The study in a low-income school showed that teachers found it difficult to get students up to grade with hundreds of skills represented in the standards because they were not calibrated to teachers’ professional judgements. The tests were viewed as interruptions to classroom teaching and an inadequate means of measuring the progress of those particular students. The data from the tests did not, and cannot by their very nature, give any guidance to what might be done to improve poor performance. It is a familiar story and only surprising in that policy makers seem unable, or unwilling, to realise that such high stakes policies are inevitably self defeating and that the only creativity they inspire is new ways of cheating.

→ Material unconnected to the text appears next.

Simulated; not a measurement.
{"formula": "Ca3Al2TiSi3O13F2", "space_group": "P-1", "property": "effective masses", "method": {"name": "r²SCAN without spin–orbit coupling or phonons, as the bare bands' conductivity masses, averaged over each edge's carriers at 300 K", "program": "The DFT code and BoltzTraP2 26.3.1", "known_error": "We have no test on bands as narrow as its holes', whose masses depend strongly on the functional, and whose real carriers often hop as small polarons, while in our tests the electrons' masses of 12 semiconductors were 8% off HSE06's."}, "notes": ["A carrier's mass is the harmonic mean over directions.", "The distance to the next band is the least at one k-point, among the states within 0.1 eV of the edge.", "A density-of-states mass gives the effective density of states at 300 K, and can lie under the conductivity mass where a band isn't parabolic.", "Values are capped at 50 mₑ. A heavier mass is only rough, and the interpolation's noise can make it far too light.", "Coordinates of k are in the reciprocal axes of the conventional cell.", "The remaining notes are on the crystal's structure and ground state.", "In a wide-gap oxide of Ti, V, Nb, Ta, Mo or W, the gap in r²SCAN is typically 0 to 15% below the measured edge of absorption, by our tests."], "structure": {"cell": {"a": 5.369, "b": 6.97, "c": 14.681, "alpha": 83.85, "beta": 87.11, "gamma": 75.56}, "sites": [["Ca", "2i", 0.1133, 0.4738, 0.7746], ["Ca", "2i", 0.2191, 0.1965, 0.5541], ["Ca", "2i", 0.4421, 0.142, 0.1128], ["Al", "2i", 0.3334, 0.1678, 0.335], ["Al", "2i", 0.3336, 0.6683, 0.3356], ["Ti", "1a", 0, 0, 0], ["Ti", "1c", 0, 0.5, 0], ["Si", "2i", 0.0882, 0.9767, 0.767], ["Si", "2i", 0.2476, 0.6871, 0.5611], ["Si", "2i", 0.4221, 0.6451, 0.1107], ["O", "2i", 0.004, 0.1853, 0.6998], ["O", "2i", 0.0421, 0.184, 0.4136], ["O", "2i", 0.0997, 0.2264, 0.0222], ["O", "2i", 0.1192, 0.0326, 0.8707], ["O", "2i", 0.1235, 0.1568, 0.2357], ["O", "2i", 0.2111, 0.5126, 0.1082], ["O", "2i", 0.2173, 0.6362, 0.4568], ["O", "2i", 0.2975, 0.4983, 0.914], ["O", "2i", 0.3285, 0.4791, 0.629], ["O", "2i", 0.3534, 0.8454, 0.039], ["O", "2i", 0.377, 0.8465, 0.7429], ["O", "2i", 0.4529, 0.7002, 0.2139], ["O", "2i", 0.4582, 0.8213, 0.5647], ["F", "2i", 0.2458, 0.4405, 0.3121], ["F", "2i", 0.4215, 0.8958, 0.3587]], "relaxed_in": "r²SCAN", "starting_structure": "a calculated one from the Materials Project"}, "values": {"electron_mass_mₑ": 2.1, "electron_masses_by_direction_mₑ": {"along b": 0.78, "normal to the bc plane": 7.9, "normal to the ab plane": "over 50"}, "electron_density_of_states_mass_mₑ": 3.4, "effective_density_of_conduction_states_at_300_K_per_cm3": 1.6e+20, "conduction_bottom_at": "Γ", "distance_to_the_next_conduction_band_eV": 0.04, "hole_mass_mₑ": 9.4, "hole_masses_by_direction_mₑ": {"at 12° from a": 5.5, "at 25° from b": 14, "at 9° from [1−11]": 15}, "hole_density_of_states_mass_mₑ": 8.3, "effective_density_of_valence_states_at_300_K_per_cm3": 6e+20, "valence_top_at": "near k = (0.11, 0.09, 0.21)", "distance_to_the_next_valence_band_eV": 0.01}, "ground_state": {"method": "r²SCAN", "program": "dft", "energy_above_hull_meV_per_atom": 4, "magnetic_order": "none"}, "notes_on_the_results": {"notes": ["Electrons, whose edge lies at Γ: 0.78 mₑ along b, 7.89 normal to the bc plane and over 80000 normal to the ab plane, with a harmonic mean of 2.13. Their density-of-states mass, with all bands and valleys, is 3.42 mₑ. At the edge's own wavevector, the next band lies 0.15 eV higher. Among the states within 0.1 eV of the edge, that vertical distance falls to about 0.04 eV."]}, "run_times": {"this_property": ["r²SCAN single point with band energies, 6 runs (48 atoms, 24 k-points): from 8 s (bands at 2 k-points) to 79 s (bands at 320 k-points) on 16 vCPUs (AMD EPYC), summing to 4.6 min.", "BoltzTraP2, band interpolation and Boltzmann transport (48 atoms, 14 bands, 565 irreducible k-points): 8 s on 4 vCPUs (AMD EPYC).", "Together these used 75 vCPU-minutes."]}}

Is it coincidental that the United States is at the very bottom of OECD’s PISA league table for child well being, just behind the U.K. which shares many of its high stakes policies? While the Nordic countries generally do well on measures of child well being, social capital and (with some variability among them) on achievement. In recent years they have begun to feel the pressure of impatient policy and political pressure to compete on a malformed playing field. The final paper in this volume which comes from Sweden adds a postscript to the indicators of student well being. Well being is to some extent a function of who makes decisions that affect your life and the perceived legitimacy and impact of those decisions. The study examined how students in Swedish schools viewed decision-making, the legitimacy of decisions made and process by which those decisions were made and mandated. Three processes examined were student councils, by students via referendum and by the teaching staff. The design of the study was made up of a series of scenario-style experiments where students were exposed to a questionnaire describing various decision-making scenarios.

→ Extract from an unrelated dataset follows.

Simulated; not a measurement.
{"formula": "CuTi2(PO4)3", "space_group": "R-3c", "property": "a calculation that gave no result", "of": {"calculation": "a core-hole calculation", "settings": {"element": "Ti", "functional": "hse06"}}, "method": {"name": "a core-hole calculation in HSE06, for the crystal as relaxed in r²SCAN", "program": "dft"}, "notes": ["The remaining notes are on the crystal's structure and ground state.", "r²SCAN binds monovalent Cu in oxides too weakly against divalent Cu and the metal, by about 0.1 eV for each Cu atom in our test against measurement. So it makes Cu₂O unstable against CuO and Cu, though the real one is stable.", "r²SCAN puts Cu's and Ag's filled d levels too high, so such a compound's gap is typically 0.8 to 1.5 eV too narrow, and can close."], "structure": {"cell": {"a": 8.572, "c": 20.879}, "sites": [["Cu", "6b", 0, 0, 0], ["Ti", "12c", 0, 0, 0.1407], ["P", "18e", 0.2891, 0, 0.25], ["O", "36f", 0.0026, 0.1885, 0.19], ["O", "36f", 0.024, 0.1892, 0.9194]], "relaxed_in": "r²SCAN", "starting_structure": "a calculated one from the Materials Project"}, "ground_state": {"method": "r²SCAN", "program": "dft", "energy_above_hull_meV_per_atom": 13, "magnetic_order": "none"}, "notes_on_the_results": {"notes": ["The DFT code gave no binding energy, since with the hole the supercell's moments or occupations changed by more than it allows for a hole."]}, "run_times": {"this_calculation": ["HSE06 single point (36 atoms, 16 k-points): 21 s on 16 vCPUs (AMD EPYC).", "r²SCAN DFPT permittivity and Born charges with their ground state (36 atoms, 4×4×4 k-mesh, further k-points of its own for the field's response): 53 s on 16 vCPUs (AMD EPYC).", "pydefect, image-charge correction: 1 s on 4 vCPUs (Intel Xeon).", "HSE06 ΔSCF core-level binding energy from a ground state and a spin-polarised core-hole run, with its final state rejected (36 atoms, 16 k-points): 13 min on 16 vCPUs (Intel Xeon).", "Together these used 3.8 vCPU-hours."]}}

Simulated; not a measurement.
{"formula": "IrPdZnGa", "space_group": "F-43m", "property": "Bader charges", "method": {"name": "r²SCAN, with Bader's analysis of the density", "program": "our DFT code", "known_error": "In our tests on over 100 crystals, our DFT code's and VASP's mean charges of an element differed by 0.01 e in the median, and by about 0.3 e at most, in perchlorates, where our DFT code's match a calculation with all the electrons."}, "notes": ["A Bader charge is not an oxidation state: in a salt it's usually smaller, and in an alloy it also counts how the atoms share the space.", "Our own script averages the atoms' charges, and gives any maximum of the density on a bond between two like atoms of a non-metal or metalloid to those atoms.", "Electrons between the atoms, as in an electride, count as an atom's unless the density has a maximum there.", "The values leave out spin–orbit coupling."], "structure": {"cell": {"a": 6.055}, "sites": [["Ir", "4a", 0, 0, 0], ["Pd", "4b", 0.5, 0.5, 0.5], ["Zn", "4c", 0.25, 0.25, 0.25], ["Ga", "4d", 0.75, 0.75, 0.75]], "relaxed_in": "r²SCAN", "starting_structure": "a calculated one from the Alexandria database"}, "values": {"mean_charges_e": {"Ir": -0.96, "Pd": -0.38, "Zn": 0.59, "Ga": 0.75}, "mean_basin_volumes_Å3": {"Ir": 19.1, "Pd": 15.6, "Zn": 10.1, "Ga": 10.8}}, "ground_state": {"method": "r²SCAN", "program": "our DFT code", "energy_above_hull_meV_per_atom": 42, "magnetic_order": "none"}, "run_times": {"this_property": ["Our DFT code, r²SCAN single point with Bader charges (4 atoms, 16×16×16 k-mesh): 23 s on 4 vCPUs (Intel Xeon)."]}}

The themes for decision-making in the questionnaires were: whether to ban religious symbols in schools; whether teachers had the right to confiscate mobile telephones and how to spend money from student fundraising activities. These issues were chosen on the ground that they all had an affect on student well-being.

Given the long tradition for emphasising the importance of student councils in the Swedish educational policy the results surprised the authors as students were most likely to accept decisions made via student referenda, with decisions made in student council in second place and teacher/staff decisions least valued. Where this leads is somewhat inconclusive as it does not touch on the very epicentre of what ultimately matters most. There would appear to room for a further study in which the issues put to the students were more closely related to curriculum, assessment, teaching and learning—the more significant arbitrators of student well being which, as the preceding papers suggest, is always vulnerable to the anxieties and ill-informed judgements of short term policy.

There are, after all, different things to know and multiple ways of knowing.